Analysis of Aroma Compounds in Edible Oils by Direct Thermal Desorption GC/MS Using Slitted Microvials


The determination of aroma compounds in edible oils is important for manufacturers and vendors of these products. Off-flavors derived from unsaturated fatty acid degradation are of interest. These compounds can compromise the taste and quality of a product even in the ng/g concentration range. Sensitive and fast analysis methods, ideally combined with simple sample preparation, are needed.

In 2008, GERSTEL developed a sensitive analysis method employing dynamic headspace sampling. At that time direct thermal desorption from standard microvials placed in TDU thermal desorption tubes was also tested. Although the technique performed well for volatile analytes, the resulting sensitivity for high boiling compounds was not satisfactory. In this project we returned to the microvial approach and evaluated different microvial designs to improve the transfer of high boiling compounds while maintaining the excellent performance for the volatile fraction.


Instrumentation. Thermal desorption of oil samples placed in microvials was conducted in the GERSTEL Thermal Desorption Unit (TDU). Analytes were refocused in a GERSTEL Cooled Injection System (CIS 4), PTV-type inlet, before being transferred to the GC column. A 7890/5977 GC/MS system from Agilent Technologies was used for separation and detection of the analytes of interest. Thermal desorption tubes containing the samples were delivered to the TDU automatically using a GERSTEL MultiPurpose Sampler (MPS).

Materials. Standard empty TDU tubes with single notch were used for thermal desorption. Oil samples were placed in either standard microvials or newly designed microvials with a slit located 1 cm from the bottom. Both styles of microvials are commercially available from GERSTEL.

Results And Discussion

Thermal extraction of aroma compounds from edible oils employing microvials was shown to work well. The microvial prevents contamination of the analysis system by high boiling matrix compounds while allowing effective transfer of analytes onto the analytical column. After sample processing the microvial can be disposed of and the desorption tube is ready to take up the next sample.

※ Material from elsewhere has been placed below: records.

{"formula": "gaseous TiCl3(OMe)", "case": "name: trichloro(methoxo)titanium", "xc": "ωB97M-V//ωB97X-D3(BJ)", "energy change on structural relaxation of the cation after vertical ionization [eV]": -0.58, "energy change of the anion on relaxation from the neutral geometry [eV]": -0.73}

Computed values

GaAlAsSb (R3m, no. 160) by DFT-PBEsol => volume per atom 25.7 Å³/atom
ZrGeSi2O8 (C2/m, no. 12) by DFT-PBEsol => volume per atom 9.4 Å³/atom
ordered Ga0.5Al0.5P (Cm, no. 8), +1.6% biaxial strain in the (001) plane by DFT-PBE => volume per atom 21.4 Å³/atom
ordered Sn0.5Si0.5O2 (Cmmm, no. 65) by DFT-PBE => volume per atom 10.3 Å³/atom
MnNiP (P-62m, no. 189) by SevenNet-0 (machine-learned potential) => volume per atom 11.4 Å³/atom
Pb2ZrNbO6 (Fm-3m, no. 225) by DFT-PBE => volume per atom 14.1 Å³/atom
CdMnSe2 (R-3m, no. 166) by MACE-MPA-0 (machine-learned potential) => volume per atom 22.2 Å³/atom
PbSnSeTe (R3m), at 1 GPa by DFT (LDA) => volume per atom 28.2 Å³/atom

DFT results

[PBEsol] Fe9Co2Pt [P4/mmm]: magnetic moment = 2.26 μB/atom
[HSE06] NiAgIr6 [P4/mmm]: magnetic moment = 0.66 μB/atom
[r2SCAN] Ti2VTe4 [P-1], +1.6% biaxial strain in the (001) plane: magnetic moment = 0.29 μB/atom
[HSE06] MnIrP [P-62m]: magnetic moment = 1.42 μB/atom
[TM] MnCo2 [Fd-3m], on the lattice of TiCo2: magnetic moment = 2.32 μB/atom
[LDA] Mn2GeBr6 [P-31m], P-31m order with 33% unlike pairs: magnetic moment = 1.11 μB/atom
[PBEsol] CrNi3 [Pmmm]: magnetic moment = 0.06 μB/atom
[HSE06] MnFe2Al [F-43m] (remark: not the ground state): magnetic moment = 2.19 μB/atom; vs experiment: MnFe2Al (Fm-3m): saturation moment per atom 0.395 μB (magnetization)
[HSE06] Cr3Te2Se2 [C2/m], spins alternating (010) planes: magnetic moment = 0.00 μB/atom
[PBEsol] CoPt3 [C2/m], spins 90° spiral: magnetic moment = 0.00 μB/atom; vs experiment: Co0.25Pt0.75 (Pm-3m): saturation moment per atom 0.61 μB
[HSE06] Pd4Ni [I4/mmm]: magnetic moment = 0.49 μB/atom
[optB86b-vdW] Fe6CN2 [P-31m], at 15 GPa: magnetic moment = 0.80 μB/atom
[r2SCAN] Fe8Pt6CoPd [P-1], at 15 GPa: magnetic moment = 1.83 μB/atom
[HSE06] Fe5Co6Ga [Cmmm], +2.25% shear strain between [001] and [010]: magnetic moment = 2.08 μB/atom
[TPSS] Sc3CoCu2 [P4/mmm], on the lattice of Sc3CoAu2: magnetic moment = 0.00 μB/atom
[PBEsol+SOC] Zn4NiMnGa2 [P4/mmm] (remark: not the ground state): magnetic moment = 0.45 μB/atom
[LDA] MnPt4Cd3 [Pmmm]: magnetic moment = 0.57 μB/atom
[LDA] C14H14NiO16 [P-1]: magnetic moment = 0.04 μB/atom
[r2SCAN] ZrIrCo4 [F-43m]: magnetic moment = 1.20 μB/atom
[PBEsol] Ru5Rh3 [Im-3m]: magnetic moment = 0.28 μB/atom
[AM05] Ni2Cu3 [Immm], -1% biaxial strain in the (100) plane: magnetic moment = 0.02 μB/atom
[PBEsol] CoNi2Pd3 [R32]: magnetic moment = 0.73 μB/atom
[r2SCAN+D3(BJ)] NdHI2 [R3m], on the lattice of LaHI2: magnetic moment = 0.75 μB/atom
[LDA+SOC] full-Heusler MnFe2Si: magnetic moment = 0.75 μB/atom; vs experiment: saturation moment per atom 0.55 μB (polycrystal, 3 K, vibrating sample magnetometry)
DFT results

crystal, symmetry, case, method, remark, result, experiment
CaCu4In2Sn, R-3m, -, optB88-vdW, -, density of states within about 0.2 eV of the Fermi level 0.398 states/eV per atom, -
Ba3V2O8, R-3m, -, HSE, -, calculated smallest direct gap 5.622 eV; hole mass (harmonic mean over directions) 2.207 m_e, "optical gap = 4.0 eV (rhombohedral, fundamental absorption boundary, optical absorption)"
PtMn, P4/mmm, +2.25% uniaxial strain along [100], HSE, -, "energy relative to the unstrained cell 3.564 meV/atom; uniaxial stress, positive in tension 3.236 GPa", -
Bi2In2Ca, P63/mmc, -, GGA-PBEsol, without LO-TO splitting, highest zone-center phonon frequency 177 cm⁻¹, -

In this study the performance of different microvial designs was investigated. A relatively short desorption time of 15 min was chosen to clearly reveal differences. It turned out that microvials with the slit placed at a height of 1 cm from the bottom were the most effective for analyte transfer – especially for high boiling compounds.

Relative standard deviations for 10 repeat measurements with the 1 cm slitted microvial were between 7.2 and 16.8% with a median of 9.7%. This is highly acceptable considering the complex matrix, the low concentrations and the straightforward sample preparation. A longer desorption time would likely improve the relative standard deviations further.